Principle:Tensorflow Serving Class Registration Pattern
| Knowledge Sources | |
|---|---|
| Domains | Design Pattern |
| Last Updated | 2026-02-13 00:00 GMT |
Overview
A macro-driven factory registration pattern that maps protobuf configuration message types to subclass factory methods, enabling extensible, config-driven object instantiation without modifying existing code.
Description
The Class Registration Pattern provides a decoupled way to register and instantiate subclasses of an abstract base class using protobuf configuration messages as the dispatch key. A registry is defined once using DEFINE_CLASS_REGISTRY, establishing a mapping from config proto message type names to factory objects. Subclass implementations register themselves via REGISTER_CLASS macros, which create static initializers that populate the global factory map at program startup. The registry can then create instances given a config proto (by looking up its message type name) or an Any proto (by unwrapping and dispatching). The pattern supports additional factory parameters beyond the config proto, enabling parameterized construction. Thread safety is ensured via mutex-protected map access.

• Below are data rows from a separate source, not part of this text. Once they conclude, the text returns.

DFT results

compound  space group  case  method  remark  result  expt.
InAl5P2As4  P3m1  uniaxially strained by -1% along [1-100]  TM  -  computed minimum direct band gap 1.440 eV  -
Ga3B3P2Sb4  Cm  -  DFT (PBEsol)  -  formation energy per atom 0.08 eV/atom  -
Ag4C4N4Te3S  Pm  +4.5% biaxial strain in the (001) plane, other dimensions held  evGW0@r2SCAN  -  photon energy at which the absorption coefficient reaches 10 μm⁻¹ 3.732 eV; spectral reflectance at 589 nm 12.21 %; refractive index at 589 nm 2.074; refractive index at 193 nm 1.938; absorption index k at 193 nm 1.588  -
NiPtCo4Fe4  Amm2  uniaxially strained by -1.5% along [001]  SevenNet-l3i5 (machine-learned potential)  -  volume 11.5 Å³/atom  -
Cu3Nb2S8  P-3m1  on the lattice of Pd3Nb2S8  r2SCAN+D3(BJ)  -  mean distance to the closest neighbouring atom 2.296 Å; avg. NN distance at the Cu site (4 neighbors) 2.385 Å  -
Fe4WV5  P4/mmm  -  r2SCAN meta-GGA  doubtful  formation energy per atom -0.05 eV/atom  -
GaTl3Ni4Mn4Nb4  P-43m  -  PBEsol+SOC  not the ground state  total magnetic moment per atom 0.39 μB per atom  -
VTa2HfO8  C222  -  HSE06 hybrid DFT  -  total magnetic moment per atom 0.25 μB per atom  -
Al5Rh2Ta  I4/mmm  pressure: 6 GPa  DFT (PBEsol)  -  volume 14.1 Å³/atom  -
In2PdAgZr2Mg2  P-4m2  -  SevenNet-l3i5 (machine-learned potential)  without LO-TO splitting  maximum zone-center phonon frequency (no LO-TO splitting) 216 cm-1  -
SnGaCa  P63/mmc  pressure: 3 GPa  BEEF-vdW  -  average DOS within approximately ±0.4 eV of the Fermi level 0.170 states/eV per atom  -
SnTiZrS6  R3  under biaxial strain of +1% in the (0001) plane  rev-vdW-DF2  doubtful: the gap is so narrow that the bands may be crossed or inverted  computed bandgap 0.12 eV  -
NbVI6  P-31m  -  r2SCAN+D3(BJ)  -  highest spin moment of any atom 2.467 Bohr magnetons  -
RuAsSe  P21  +1% biaxial strain in the (001) plane  PET-OMAD-S (machine-learned potential)  -  volume 17.6 Å³/atom  -
Fe2Pt  P-3m1  at 10 GPa  r2SCAN-L  -  total magnetic moment per atom 2.07 μB per atom  -
ordered Mg0.2Hg0.8S  P3m1  uniaxially strained by -1% along [1-100]  N12  doubtful: the gap is so narrow that the bands may be crossed or inverted  computed bandgap 0.10 eV  -
Nb11Ta  Immm  -  MGGAC  -  average DOS within approximately ±0.4 eV of the Fermi level 1.389 states/eV per atom  -
Fe4YbBaO7  I-4  -  r2SCAN meta-GGA  4f moments left out  highest spin moment of any atom 3.834 Bohr magnetons  -
Bi2LaAlO6  P4/mmm  -  vdW-DF2  -  computed bandgap 0.00 eV  -
chalcopyrite silver aluminium diselenide  -  uniaxially strained by -1.6% along [110]  WC  -  strain energy 1.053 meV per atom; uniaxial stress (tension positive) -0.854 GPa  -
V5Ta4  I4/mmm  -  DFT (PBEsol)  -  volume 15.1 Å³/atom  -
GaNaCl3Br  Cm  -3.6% [010] uniaxial strain, lateral dimensions fixed  GW (G0W0@HSE06)  -  computed bandgap 7.21 eV  -
VNO2F6  Cmmm  -  HSE06+D3  -  volume 13.0 Å³/atom  -
AlB2-type hafnium diboride  -  -  HSE06 hybrid DFT  -  computed bandgap 0.00 eV  band gap 0 eV (a metal, no gap)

This approach follows the Service Locator and Factory Method design patterns, adapted for protobuf-based configuration.
Usage
Use this pattern when building a plugin-like architecture where new implementations should be registrable without modifying existing code, and where the choice of implementation is determined by a protobuf configuration at runtime. It is the foundation for extensibility in TensorFlow Serving's source adapters, storage path sources, and platform implementations.
Theoretical Basis
This pattern combines several well-known design patterns: the Factory Method pattern (deferred construction to subclasses), the Registry pattern (centralized lookup of implementations), and the Service Locator pattern (runtime resolution of dependencies). The use of C++ static initialization for registration is a common technique in plugin architectures (similar to the "self-registering factory" idiom). The protobuf Any type serves as a universal envelope for type-discriminated configuration, similar to the Envelope/Letter pattern.